While I was learning Machine Learning, I made my mind not to use any of the third-party-libraries (including numpy and Pandas) until I got to know what happened in the background and feel okay to use libraries.

It was a bit harder to write everything from scratch.
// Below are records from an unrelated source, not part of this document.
Simulation summary

Substitutional tin on the gold site (SnAu) in purple plague (Al2Au) (#225) (1 in every 16 substituted) was studied in r2SCAN+rVV10 (remark: doubtful), where its substitutional energy equals 1.6 eV.
Within mBEEF, a (10-10) slab of Al3NiSc3Si2 (~11 Å thick, indexed on the ordered crystal's axes, outermost Sc replaced by Ti) is found to have a work function Φ of 4.0 eV.
Within PET-OMat-S (machine-learned potential), a neutral argon interstitial defect (Ar_i) in AlC2CsO6 (#148) (40 atoms per supercell, pure elements as reference) is found to have a formation energy of 2.0 eV.
A neutral silver-site vacancy (VAg) in AgKO2 (#47) (32 atoms per supercell, pure elements as reference) was studied in r2SCAN+D3(BJ)-ATM, where its formation energy equals 4.2 eV.
Sb substituting for Mo in A15 Mo3Ge (Pm-3n) (1 in 24) was studied in HSE06, where its substitutional energy equals 3.3 eV.
Within r²SCAN, the (010) surface of Ta10Nb3 (P-1) (5.4 Å film) is found to have a density of states within about 0.2 eV of the Fermi energy of 1.474 states/eV per atom.
A neutral chlorine-site vacancy (VCl) in BiCl6MgRb (#149) (27 atoms per supercell, pure elements as reference) was studied in PET-OMat-S (machine-learned potential), where its formation energy equals 2.9 eV.
Within r2SCAN+rVV10, Bi substituting for Se (site 2 of 2) in MoSeTe (Imm2) (1 in 8) is found to have a substitutional energy of 2.2 eV.
Rh substituting for Zn in zinc-blende ZnSe (F-43m) (1 in 16) was studied in PBEsol, where its net spin magnetization integrated over the cell equals 3 μB and its maximum local spin moment equals 1.474 μB.
Substitutional arsenic on the tellurium site (AsTe) in Mo2S5TeW (#156) (1 in every 7 substituted) was studied in rVV10, where its substitutional energy equals 0.1 eV.
Within HSE06, a neutral zirconium-on-tin antisite defect (ZrSn) in ordered Hf0.5Zr0.5SnS4 (#12) (24 atoms per supercell, pure elements as reference) (remark: doubtful: it includes the strain energy of another functional's geometry) is found to have a formation energy of -4.1 eV.
BaMg2N2O8 (#147) was studied in LDA, where its volume per atom equals 13 Å³/atom.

DFT results

Ti2TaRu3 in P4/mmm by RPBE (remark: doubtful) → density of states within about 0.2 eV of the Fermi level 0.522 states/eV per atom
WRh in Pm-3m by DFT-PBE → density of states within about 0.2 eV of the Fermi level 1.734 states/eV per atom, mean Fermi velocity 3.889 10⁵ m/s
Fe7Mo in #187, external pressure of 4 GPa by LDA+SOC → density of states within about 0.2 eV of the Fermi level 1.101 states/eV per atom
Sn3C5 in #215 by PBE+D3(BJ) (remark: doubtful) → density of states within about 0.2 eV of the Fermi level 0.157 states/eV per atom
VPtNi in Imm2, -3.6% biaxial strain in the (010) plane by DFT-PBE → density of states within about 0.2 eV of the Fermi level 0.774 states/eV per atom, mean Fermi velocity 3.936 10⁵ m/s, energy relative to the unstrained cell 30.09 meV/atom, mean in-plane stress, positive in tension -11.15 GPa
NiPt3Ge2Si2 in #6 by DFT-PBE → density of states within about 0.2 eV of the Fermi level 0.303 states/eV per atom
Cu2AgIn in #216 by vdW-DF-C09 → density of states within about 0.2 eV of the Fermi level 0.260 states/eV per atom, mean Fermi velocity 13.07 10⁵ m/s, shear modulus (Hill average) 20.22 GPa, Young's modulus (Hill average) 57.71 GPa, elastic constant C11 134.1 GPa, elastic constant C12 130.3 GPa
CoNiGe2 in Pmn21, +2.25% shear strain between [001] and [010] by DFT (r2SCAN) → density of states within about 0.2 eV of the Fermi level 0.322 states/eV per atom, energy relative to the unstrained cell 2.715 meV/atom, shear stress 2.952 GPa
AlTaCSi in #160 by WC → density of states within about 0.2 eV of the Fermi level 0.261 states/eV per atom, mean Fermi velocity 6.416 10⁵ m/s
GaAlNAs in #156 by DFT-PBE → density of states within about 0.2 eV of the Fermi level 0.107 states/eV per atom
LiMg in #123 by WC → density of states within about 0.2 eV of the Fermi level 0.410 states/eV per atom, mean Fermi velocity 9.131 10⁵ m/s
manganese (Mn) in #225 by DFT-PBE → density of states within about 0.2 eV of the Fermi level 1.487 states/eV per atom, mean Fermi velocity 3.998 10⁵ m/s, shear modulus (Hill average) 133.0 GPa, Young's modulus (Hill average) 345.1 GPa, elastic constant C11 399.0 GPa, elastic constant C12 227.1 GPa; vs experimental value: Mn (complex cubic, I-43m): shear modulus = 82.6 GPa (polycrystal), Young's modulus = 201 GPa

First-principles data

crystal  case  theory  remark  zero-point vibrational energy (ZPVE) [eV]
gaseous HfCp2(OMe)⁻  singlet, anion of: bis(cyclopentadienyl)(methoxo)hafnium  ωB97X-D3(BJ)  more diffuse functions might bind the anion more; the ion is at best metastable  5.633
gaseous Mo(C6H6)(CO)  name: (benzene)(carbonyl)molybdenum  ωB97X-D3(BJ)  -  3.018
gaseous GeMe3(Me-amd)  name: (N,N'-dimethylacetamidinato)trimethylgermane  ωB97X-D3(BJ)  -  6.613
gaseous H2Se  name: hydrogen selenide  ωB97X-D3(BJ)  -  0.377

Computed values

Calculations on hexagonal La2O3 [P-3m1] with GGA-PBEsol yield a static dielectric constant of 26.2. Experimentally, La2O3 (P-3m1) has a static permittivity of 30 (hexagonal).
Calculations on c-boron nitride (ε<sub>biax</sub> = +1% in the (001) plane) with GGA-PBE yield a static dielectric constant of 7.1. In the lab, unstrained BN (F-43m) shows a static permittivity of 7.1 (300 K, infrared reflectivity).
With GGA-PBE, we obtain for aluminum nitride (under biaxial strain of -2.4% in the (10-10) plane, other dimensions fixed) a static dielectric constant of 8.4. Measurements on unstrained AlN (P63mc) find a static permittivity of 8.8 (298 K).
Calculations on ordered Ge<sub>0.5</sub>Si<sub>0.5</sub>O<sub>2</sub> [Cmmm] (ε<sub>biax</sub> = +1% in the (100) plane) with GGA-PBE yield a static dielectric constant of 14.6.
Calculations on ordered Sn<sub>0.2</sub>Si<sub>0.8</sub>C [I-4m2] (ε<sub>biax</sub> = +1.5% in the (001) plane) with GGA-PBE (remark: doubtful) yield a static dielectric constant of 11.4.
Calculations on AgBr [F-43m] with GGA-PBE (remark: doubtful) yield a static dielectric constant of 7.6. Experimentally, AgBr (bromirite, Fm-3m) has a static permittivity of 12.4.
Calculations on CaF2 [Fm-3m] with PBE+D3 yield a static dielectric constant of 8.1. When CaF2 (Fm-3m) is measured, the static permittivity is 6.505 (fluorite, 81 K, TE011 dielectric resonator).
With GGA-PBE, we obtain for hexagonal cadmium telluride (remark: doubtful) a static dielectric constant of 12.4. In the lab, CdTe (zincblende, F-43m) shows a static permittivity of 10.2 (300 K).
With GGA-PBEsol, we obtain for magnesium orthotitanate [Fd-3m] (constrained to the Mg<sub>2</sub>SiO<sub>4</sub> lattice) a static dielectric constant of 8.2. In the lab, unstrained Mg2TiO4 (Fd-3m) shows a static permittivity of 16 (ceramic).
Calculations on cadmium chloride [Pnnm] with GGA-PBEsol yield a static dielectric constant of 12.0.
With GGA-PBEsol, we obtain for Ca1 Mg2 Sb2 [P-3m1] (ε<sub>biax</sub> = +1.2% in the (10-10) plane) a static dielectric constant of 17.3.
Calculations on GeSiC2 [P-6m2] (+1% uniaxial strain along [0001]) with r²SCAN+D3(BJ) yield a static dielectric constant of 10.9.
With DFT-LDA, we obtain for Al1 La2 O6 Y1 [R-3] a static dielectric constant of 28.3.
Calculations on Hg1 S2 Se1 Zn2 [Cm] with DFT-LDA (remark: doubtful) yield a static dielectric constant of 12.6.
With GGA-PBEsol, we obtain for ScCu2GaO4 [P-3m1] (at 3 GPa) a static dielectric constant of 11.7.
Calculations on Al2 Br1 P1 [R3m] with PBE+D3(BJ) (remark: doubtful) yield a static dielectric constant of 18.9.
With GGA-PBEsol, we obtain for C1 Ge1 S4 [I-4] a static dielectric constant of 9.4.
Calculations on SrPbTi2O6 [Pmm2] with r²SCAN (remark: doubtful: two programs disagree under PBEsol) yield a static dielectric constant of 95.4. Experimentally, SrPbTi2O6 (alloy, P4mm) has a static permittivity of 813 (298 K, dielectric measurement at 100 Hz).
With GGA-PBE, we obtain for Ag1 F2 H1 [R-3m] (remark: doubtful) a static dielectric constant of 8.0.
With PBE+D3(BJ), we obtain for ZrNCl [R-3m] (at 1.5 GPa) a static dielectric constant of 12.5.
With GGA-PBE, we obtain for YGaN2 [P3m1] (remark: doubtful) a static dielectric constant of 15.1.
Calculations on Mg2 N2 Sr1 [P4mm] with GGA-PBEsol yield a static dielectric constant of 23.3.
With GGA-PBEsol, we obtain for B1 Ge1 Li1 O4 [I-4] a static dielectric constant of 6.6. When it is measured, the static permittivity is 6.28 (polycrystal, 97% dense, Hakki-Coleman microwave resonator).
With DFT-LDA, we obtain for Mg5ZnO6 [P-3m1] a static dielectric constant of 11.2.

crystal; symmetry; case; theory; maximum PF/τ at 300 K [×10¹⁰ W/(m K² s)]; maximum PF/τ at 600 K [×10¹⁰ W/(m K² s)]; maximum PF/τ at 900 K [×10¹⁰ W/(m K² s)]
alpha-GeO8P2Sr; -; holes in the valence band; r2SCAN+SOC; 12; 25; 31
GeSn3Te4; R3m; holes in the valence band; HSE06+SOC; 21; 56; 90
HfMgN2; R-3m; holes in the valence band; HSE06+SOC; 15; 45; 77
cubic O3Y2; Ia-3; holes in the valence band; r2SCAN+SOC; 15; 17; 18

DFT results

crystal	symmetry	case	method	result	observed
InBrI2	P-1	at 4 GPa	HSE06+D3	calculated smallest direct gap 1.895 eV	-
bismuth sesquioxide	R3m, no. 160	-	rVV10	calculated smallest direct gap 2.392 eV	Bi2O3 (β, tetragonal, P-421c): band gap 2.58 eV
ordered Al0.8In0.2P0.4Sb0.6	Imm2, no. 44	uniaxial strain ∥ [001]: +0.75%	WC	calculated smallest direct gap 0.753 eV	-
Bi2CaSr2	Cmc21, no. 36	-	B3LYP	calculated smallest direct gap 1.269 eV	-
AlSeCl	Pmmn	at 0.5 GPa	GLLB-SC	calculated smallest direct gap 2.763 eV	-
silicon(IV) chloride	I-43m, no. 217	pressure: 1 GPa	HSE06+D3	calculated smallest direct gap 7.497 eV; hole mass (harmonic mean over directions) 1.818 m_e; median energy of the optical transitions 12.02 eV	-
trigonal Se	P3121	-	HSE06@PBE	calculated smallest direct gap 1.692 eV	smallest direct gap 1.95 eV (at an unstated temperature)
strontium monoaluminate	Ama2, no. 40	-	DFT (r2SCAN)	calculated smallest direct gap 4.500 eV	SrAl2O4 (P21): optical gap 6.5 eV (onset of fundamental absorption in VUV spectra)
ZrSrSeO6	P312, no. 149	with the lattice vectors of SrZrTeO6	DFT (LDA)	calculated smallest direct gap 1.840 eV	-
BiZnPTe	R-3m	on the lattice of YZnPTe	HSE06+D3(BJ)	calculated smallest direct gap 0.869 eV	-
ordered Hf0.8Zr0.2S2	P-3m1, no. 164	-	PBE0-1/3	calculated smallest direct gap 3.669 eV	-
zinc tin trioxide	I4/mcm, no. 140	-	M06-2X	calculated smallest direct gap 5.506 eV	ZnSnO3 (R-3): optical gap 3.7 eV (at an unstated temperature, by optical absorption)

PET-OMAD-S (machine-learned potential) predicts that fluorite-type PtSn2 (Fm-3m) has a B_0 of 93 GPa.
Computed values

| formula | space group | functional | zero-point renormalization of the band gap at fixed lattice parameters [meV] | phonon-induced band gap shift at 300 K excluding thermal expansion [meV] |
|---|---|---|---|---|
| rock-salt CsH | Fm-3m | PBEsol's harmonic phonons | -307 | -284 |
{"compound": "MgAgAs-type ErPtSb(311)", "system": "terminated by Pt over Sb, from the bulk band edges", "method": "HSE06", "remark": "4f levels left out", "ionization potential [eV]": 4.45}
{"compound": "Bi2InS4Cl(10-1)", "space_group": "C2/m, #12", "system": "terminated by S over S and Bi, from the bulk band edges", "method": "HSE06", "ionization potential [eV]": 7.10}
{"compound": "open-framework silicon (Si24)", "system": "(010) face, terminated by Si over Si and Si, from the bulk band edges", "experiment": "Si (Fd-3m): ionisation energy 5.1 eV (photoemission threshold)", "method": "r2SCAN", "ionization potential [eV]": 4.95}
{"compound": "Cu2Al2TeSe3(110)", "space_group": "C2, #5", "system": "terminated by Cu over Se, from the bulk band edges", "method": "HSE06", "ionization potential [eV]": 5.73}
{"compound": "CaLa2MoO6(001)", "space_group": "P21/c, #14", "system": "terminated by O over 2 La, from the bulk band edges", "method": "r2SCAN+U", "ionization potential [eV]": 2.70}
{"compound": "Y2TiVO6(010)", "space_group": "P21/c, #14", "system": "terminated by O over O and Y, from the bulk band edges", "method": "r2SCAN+U", "ionization potential [eV]": 3.72}
{"compound": "rock-salt CaO", "space_group": "Fm-3m", "system": "(110) surface, ending in CaO over CaO, from the bulk band edges", "method": "HSE06", "ionization potential [eV]": 5.01}
{"compound": "K3Os(SO2)(CN)4·H2O(001)", "space_group": "P-1, #2", "system": "terminated by H (out of NH) over H, O, 2 K, 2 N, O, 2 C, N (out of NH) and S, from the bulk band edges", "method": "HSE06", "ionization potential [eV]": 5.44}
{"compound": "Ba2ScGaO5(121)", "space_group": "Imma, #74", "system": "terminated by O over 2 Ba, from the bulk band edges", "method": "r2SCAN", "ionization potential [eV]": 4.16}
{"compound": "Sr2AlGeP(10-1)", "space_group": "P21/m, #11", "system": "terminated by Ge over Sr, from the bulk band edges", "method": "r2SCAN+rVV10", "ionization potential [eV]": 3.14}
{"compound": "BaCu4S3(010)", "space_group": "Cmcm, #63", "system": "terminated by Ba over 2 S, from the bulk band edges", "method": "HSE06", "ionization potential [eV]": 3.07}
{"compound": "CuAlTeSe(011)", "space_group": "I212121, #24", "system": "terminated by Cu over Se, from the bulk band edges", "method": "r2SCAN", "ionization potential [eV]": 5.10}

Ta3Ge (I-4)
functional: AM05
near-Fermi-level density of states (DOS, window half-width ≈ 0.4 eV): 0.659 states/eV per atom

TaMn₂Ga (Fm3̄m)
functional: WC
net magnetic moment μ: 0.50 μB per atom

MoNi2Ag (P4/mmm), on the lattice of MoNi2Zn
functional: r2SCAN meta-GGA
⟨dNN⟩: 2.551 Å
mean distance between the silver site and the 12 closest atoms: 2.615 Å

CsGaCl₃ (Pm3̄m), P1 starting geometry
functional: SevenNet-0 (machine-learned potential)
formation energy from the elements: -1.47 eV per atom

TaTcIrGa (P4₂/mmc)
functional: PET-OMAD-S (machine-learned potential)
Hill-averaged shear modulus GH: 107.2 GPa
VRH Young's modulus: 281.1 GPa
elastic stiffness constant C11: 381.0 GPa
elastic stiffness constant C12: 170.7 GPa
elastic stiffness constant C13: 182.5 GPa
elastic stiffness constant C33: 395.6 GPa

Ca₄CdPb₂ (R3̄m)
functional: DFT (PBEsol)
lowest q = 0 optical phonon frequency ν_opt (minus sign if imaginary): 52.51 cm-1

Sc₂PSb (P6₃/mmc)
functional: DFT-LDA
bulk modulus B0: 90 GPa

C₁₂H₁₄Ru (P2₁2₁2₁)
functional: HSE06+D3(BJ)
average volume per atom: 8.5 A^3/atom
measured: volume 8.68 Å³/atom (100 K, diffraction)

Fe₂Co₃Pd₄ (C2/m)
functional: optPBE-vdW
near-Fermi-level density of states (DOS, window half-width ≈ 0.2 eV): 0.927 states/eV per atom
degree of spin polarisation around EF: -71.45 %
maximum local spin moment: 2.866 Bohr magnetons

KYbO₂ (R3̄m)
functional: SCAN+rVV10
remark: doubtful
electron effective mass m*: 0.64 m₀

CoPtPd2 (I-4m2)
functional: PBEsol+DMFT
maximum dynamically screened moment of a d shell in the paramagnetic state: 1.836 Bohr magnetons
max. d-shell μ_inst: 1.988 Bohr magnetons

GeSiC₃ (Imm2)
functional: PET-OMat-S (machine-learned potential)
remark: without LO-TO splitting
top zone-centre optical mode: 1028 cm-1

InGa₃Al₄Sb₈ (R3m)
functional: HSE06 hybrid DFT
formation energy from the elements: -0.25 eV per atom

lead dioxide (Pnma), -1.5% (010) biaxial strain
functional: r2SCAN meta-GGA
distance from Pb to its farthest first-shell neighbor: 2.324 Å
lattice strain Δd/d0 of the (010) planes: 1.240 %

Al₄AsSb₃ (I4̄2m)
functional: r2SCAN meta-GGA
reciprocal of the direction-averaged inverse hole effective mass: 0.213 m₀
Hill-averaged shear modulus GH: 35.05 GPa
VRH Young's modulus: 88.06 GPa
elastic stiffness constant C11: 92.81 GPa
elastic stiffness constant C12: 43.82 GPa

ZrMn₆GaSi₅ (P6̄m2)
functional: PBEsol+DMFT
maximum dynamically screened moment of a d shell in the paramagnetic state: 1.219 Bohr magnetons
max. d-shell μ_inst: 2.231 Bohr magnetons
mass enhancement factor: 2.697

Even the dot product must be written, cause python doesn't have that inbuilt.

Finally, I've felt comfortable and could clearly understand what is happening in the background (cause, Machine Learning is all about Math).

Implementing Stochastic Gradient Descent

Stochastic gradient descent is actually scanning through the training examples, and then it'll take a little gradient descent step with respect to the cost function of just that training example.

The cost function measures how well the hypothesis is doing on a single example.

\[{cost( \Theta, (x^{(i)}, y^{(i)})) = \dfrac{1}{2}(h_\Theta(x^{(i)}) - y^{(i)})^2}\]

\[{J_{train}(\Theta) = \dfrac{1}{m} \sum_{i=1}^{m} cost( \Theta, (x^{(i)}, y^{(i)}))}\]

A dumb Stochastic Gradient Descent Implementation

Using Lists:

def dot(v, w):
    return sum(v_i * w_i for v_i, w_i in zip(v, w))

def predict_multi(x_i, beta):
    return dot(x_i, beta)

def error_multi(beta, x, y):
    return y - predict_multi(x, beta)

def stochastic_gradient_descent(x, y, theta, learning_rate=0.001):
    for _ in range(1500):
        for x_i, y_i in zip(x, y):
            i = 0
            for x_ii, theta_i in zip(x_i, theta):
                theta[i] = theta_i - learning_rate * (-error_multi(theta, x_i, y_i)) * x_ii
                i += 1
    return theta

So, the benchmark results

%timeit stochastic_gradient_descent(multi_data, daily_minutes_good, theta)
1.85 s ± 21.6 ms per loop (mean ± std. dev. of 7 runs, 1 loop each)

Using Numpy:

import numpy as np

def stochastic_gradient_descent_np(x, y, theta, learning_rate=0.001):
    for _ in range(1500):
        for x_i, y_i in zip(x, y):
            theta = theta - learning_rate * (np.sum(x_i * theta) - y_i) * x_i
    return theta

That's it, boom. The Numpy implementation of Gradient Descent actually uses a vectorized implementation.

Benchmark using Numpy:

%timeit stochastic_gradient_descent_np(np_multi_data, np_daily, np_theta)
1.96 s ± 7.53 ms per loop (mean ± std. dev. of 7 runs, 1 loop each)

Using Numpy doesn't just make the implementation simpler but also faster.